I always try to push companies to not only communicate their value but also to create it. Many people from marketing and advertising think that posting and putting jokes, nice pictures and ideas into the world is enough, but that’s nonsense, and also the reason why the whole sector is in crisis. The primary role of companies is to make propositions. If the company just says something and doesn’t do it, people will quickly see it -- and that’s bad. It's just "mission-vision-bullshit."
How many companies do you think create "mission-vision-bullshit"?
95 percent of what companies do is rubbish, but it doesn’t have to be. For a company that has money, it isn’t hard to do something really good and in the long run earn from it, but most companies go from quarter to quarter not caring more than they have to. Especially in corporations, ladies and gentlemen in suits like to use sentences like "We make the world better thanks to our innovative approach to (insert high-falutin concept here)..."
How can a regular customer know whether a company is really trying or just faking it?
Last year I worked for the big Dutch insurance company Interpolis, whose brand proposal is "Focus on what matters." They want to eliminate stress and financial fear from your life and motivate you to focus on what's important. If they said, "We’re improving the world by helping you concentrate" and didn’t do anything about it, it would be empty words, but they’re really trying. They’ve released an app that blocks calls while driving. For every kilometer that your phone is turned off, they contribute money to road restoration in the Netherlands. Now, they’re doing an educational program for millennials because they have problems with burn-out syndrome. They gesture towards different things, build a brand and connect products to it.
If I want to create a value proposition, where can I look for inspiration?
People are the greatest inspiration to me. Everything we do is for people, not for technology or great results in Excel sheets. That is to say, you should be interested in what people use, how they use it, what benefits it gives them, what they don’t like and what they’d like to have. Because if you create something that people want, you’ve won. You can certainly follow different trends and see what your competition does, but the whole principle of success lies in the fact that the people – customers – must be at the heart of your business.
So, despite all the new technology, nothing has changed?
In principle, people don’t change. It doesn’t matter if I give them normal glasses or Google glasses with virtual reality, they will still want simple, emotional and rational things. A lot of people think that new technology will erase all the old functioning technology, but tools are just tools; they don’t have value of their own. Nowadays, for example, people say retail is experiencing a crisis, but well-executed retail is experiencing a big boom. Amazon invests massively in retail operations. Large luxury brands that can make shopping into an experience are blossoming like never before. Sometimes I feel that many so-called 'disruptive startups' want to destroy everything so we can just sit at home and click endlessly on the computer, but we're not made for this. Whoever claims something is dead is a populist. It doesn’t matter whether you have a stand at the market or 70 digital channels, whatever realities and blogs – these are just tools. When you do something good and you bring value, that’s what works.
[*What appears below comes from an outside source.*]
DFT results

At the HISS level, the Ir_Hf defect in monoclinic HfO₂ (No. 14) (spin-polarized, total moment 1 μB at charge state 0 and 0 μB at charge state -1) shows a mass-weighted displacement ΔQ between the charge states (0/-1) of 1.65 amu^½ Å and a largest displacement of an atom between the charge states (0/-1) of 0.10 Å.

Milan Šemelák is a marketing strategist and creative thinker. He works at the UP21 Incubator as the Chief Strategy Officer, helping startups to formulate long-term strategies and marketing activities. Among other things, he has founded Unicorn Attacks consulting company and leads strategic activities of the technology company STRV in the US. In the past, he served as Chief Disruptive Officer at the Oliver Group in London and together with Michal Nýdrle, he built the first local in-house agency for O2 in the Czech Republic and Slovakia.